To do
In full and without change, transcribe the records below.

►

Calculated properties

Task: estimate the r²SCAN+rVV10 result for orthorhombic PtIrSbTe₂ (space group Pna2₁).
Answer: magnetization M 0.00 μB/atom

Q: What does r²SCAN+U give for cubic FeF₃ (space group Fd-3m)?
A: The magnetization M is 0.00 μB/atom.

Q: What does r²SCAN+U give for rhombohedral IrBO₃ (space group R-3c)?
A: The magnetization M is 0.00 μB/atom.

Q: What does DFT-r2SCAN give for orthorhombic TiIrAl (space group Pnma)?
A: The magnetization M is 0.00 μB/atom.

Task: estimate the r²SCAN+U result for hexagonal RaVO₃ (space group P6₃/mmc).
Answer: magnetization M 0.00 μB/atom

Q: What does r²SCAN+rVV10 give for K2Au3Sb2 (space group P3m1)?
A: The magnetization M is 0.00 μB/atom.

Task: estimate the DFT-r2SCAN result for hexagonal TlLuSe₂ (space group P6₃/mmc).
Answer: magnetization M 0.00 μB/atom

Q: What does DFT-r2SCAN give for Hf2Ni9Be8 (space group R-3m)?
A: The magnetization M is 0.00 μB/atom.

Q: What does DFT-PBE give for Mg2ScAlO5 (space group P63mc)?
A: The magnetization M is 0.00 μB/atom.

Task: estimate the r²SCAN+rVV10 result for rhombohedral Li₂SrCaH₆ (space group R32).
Answer: magnetization M 0.00 μB/atom

Task: estimate the r²SCAN+rVV10 result for hexagonal Li₄NbS₂Cl₃ (space group P-6m2).
Answer: magnetization M 0.00 μB/atom

Q: What does DFT-PBE give for half-Heusler NbCoSn?
A: The magnetization M is 0.00 μB/atom.

Task: estimate the DFT-PBE result for La2VTe4 (space group Pbam).
Answer: magnetization M 0.00 μB/atom

Experimentally, CrSiTe3 (R-3) has a saturation moment per atom of 0.572 μB (single crystal, 2 K, SQUID magnetometry).
Task: estimate the r²SCAN+rVV10 result for rhombohedral CrSiTe₃ (space group R-3).
Answer: magnetization M 0.60 μB/atom

Task: estimate the DFT-PBE result for β-B₂O₃.
Answer: magnetization M 0.00 μB/atom

Task: estimate the r²SCAN+U result for CrOF (space group P42/m).
Answer: magnetization M 1.00 μB/atom

Q: What does DFT-r2SCAN give for monoclinic Ca₂Zn₂SiN₄ (space group C2/m)?
A: The magnetization M is 0.00 μB/atom.

When YCo2 (amorphous) is measured, the saturation moment per atom is 1.07 μB (per Co atom, extrapolated to 0 K).
Q: What does DFT-r2SCAN give for C15 YCo₂?
A: The magnetization M is 0.68 μB/atom.

Q: What does DFT-r2SCAN give for monoclinic LiNiPd₂ (space group P2/m)?
A: The magnetization M is 0.00 μB/atom.

Q: What does r²SCAN+rVV10 give for monoclinic Gd(OH)Se (space group P2₁/m)?
A: The magnetization M is 0.00 μB/atom.

Q: What does DFT-r2SCAN give for cubic Cs₂AgTcBr₆ (space group Fm-3m)?
A: The magnetization M is 0.40 μB/atom.

Q: What does DFT-r2SCAN give for tetragonal MnFeRhP (space group I-4)?
A: The magnetization M is 1.60 μB/atom.

Q: What does DFT-r2SCAN give for K2Nb2MoO9 (space group Pm)?
A: The magnetization M is 0.00 μB/atom.

Task: estimate the DFT-r2SCAN result for Li2CaBeN2 (space group Pnnm).
Answer: magnetization M 0.00 μB/atom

◄

Reply
Calculated properties

Task: estimate the r²SCAN+rVV10 result for orthorhombic PtIrSbTe₂ (space group Pna2₁).
Answer: magnetization M 0.00 μB/atom

Q: What does r²SCAN+U give for cubic FeF₃ (space group Fd-3m)?
A: The magnetization M is 0.00 μB/atom.

Q: What does r²SCAN+U give for rhombohedral IrBO₃ (space group R-3c)?
A: The magnetization M is 0.00 μB/atom.

Q: What does DFT-r2SCAN give for orthorhombic TiIrAl (space group Pnma)?
A: The magnetization M is 0.00 μB/atom.

Task: estimate the r²SCAN+U result for hexagonal RaVO₃ (space group P6₃/mmc).
Answer: magnetization M 0.00 μB/atom

Q: What does r²SCAN+rVV10 give for K2Au3Sb2 (space group P3m1)?
A: The magnetization M is 0.00 μB/atom.

Task: estimate the DFT-r2SCAN result for hexagonal TlLuSe₂ (space group P6₃/mmc).
Answer: magnetization M 0.00 μB/atom

Q: What does DFT-r2SCAN give for Hf2Ni9Be8 (space group R-3m)?
A: The magnetization M is 0.00 μB/atom.

Q: What does DFT-PBE give for Mg2ScAlO5 (space group P63mc)?
A: The magnetization M is 0.00 μB/atom.

Task: estimate the r²SCAN+rVV10 result for rhombohedral Li₂SrCaH₆ (space group R32).
Answer: magnetization M 0.00 μB/atom

Task: estimate the r²SCAN+rVV10 result for hexagonal Li₄NbS₂Cl₃ (space group P-6m2).
Answer: magnetization M 0.00 μB/atom

Q: What does DFT-PBE give for half-Heusler NbCoSn?
A: The magnetization M is 0.00 μB/atom.

Task: estimate the DFT-PBE result for La2VTe4 (space group Pbam).
Answer: magnetization M 0.00 μB/atom

Experimentally, CrSiTe3 (R-3) has a saturation moment per atom of 0.572 μB (single crystal, 2 K, SQUID magnetometry).
Task: estimate the r²SCAN+rVV10 result for rhombohedral CrSiTe₃ (space group R-3).
Answer: magnetization M 0.60 μB/atom

Task: estimate the DFT-PBE result for β-B₂O₃.
Answer: magnetization M 0.00 μB/atom

Task: estimate the r²SCAN+U result for CrOF (space group P42/m).
Answer: magnetization M 1.00 μB/atom

Q: What does DFT-r2SCAN give for monoclinic Ca₂Zn₂SiN₄ (space group C2/m)?
A: The magnetization M is 0.00 μB/atom.

When YCo2 (amorphous) is measured, the saturation moment per atom is 1.07 μB (per Co atom, extrapolated to 0 K).
Q: What does DFT-r2SCAN give for C15 YCo₂?
A: The magnetization M is 0.68 μB/atom.

Q: What does DFT-r2SCAN give for monoclinic LiNiPd₂ (space group P2/m)?
A: The magnetization M is 0.00 μB/atom.

Q: What does r²SCAN+rVV10 give for monoclinic Gd(OH)Se (space group P2₁/m)?
A: The magnetization M is 0.00 μB/atom.

Q: What does DFT-r2SCAN give for cubic Cs₂AgTcBr₆ (space group Fm-3m)?
A: The magnetization M is 0.40 μB/atom.

Q: What does DFT-r2SCAN give for tetragonal MnFeRhP (space group I-4)?
A: The magnetization M is 1.60 μB/atom.

Q: What does DFT-r2SCAN give for K2Nb2MoO9 (space group Pm)?
A: The magnetization M is 0.00 μB/atom.

Task: estimate the DFT-r2SCAN result for Li2CaBeN2 (space group Pnnm).
Answer: magnetization M 0.00 μB/atom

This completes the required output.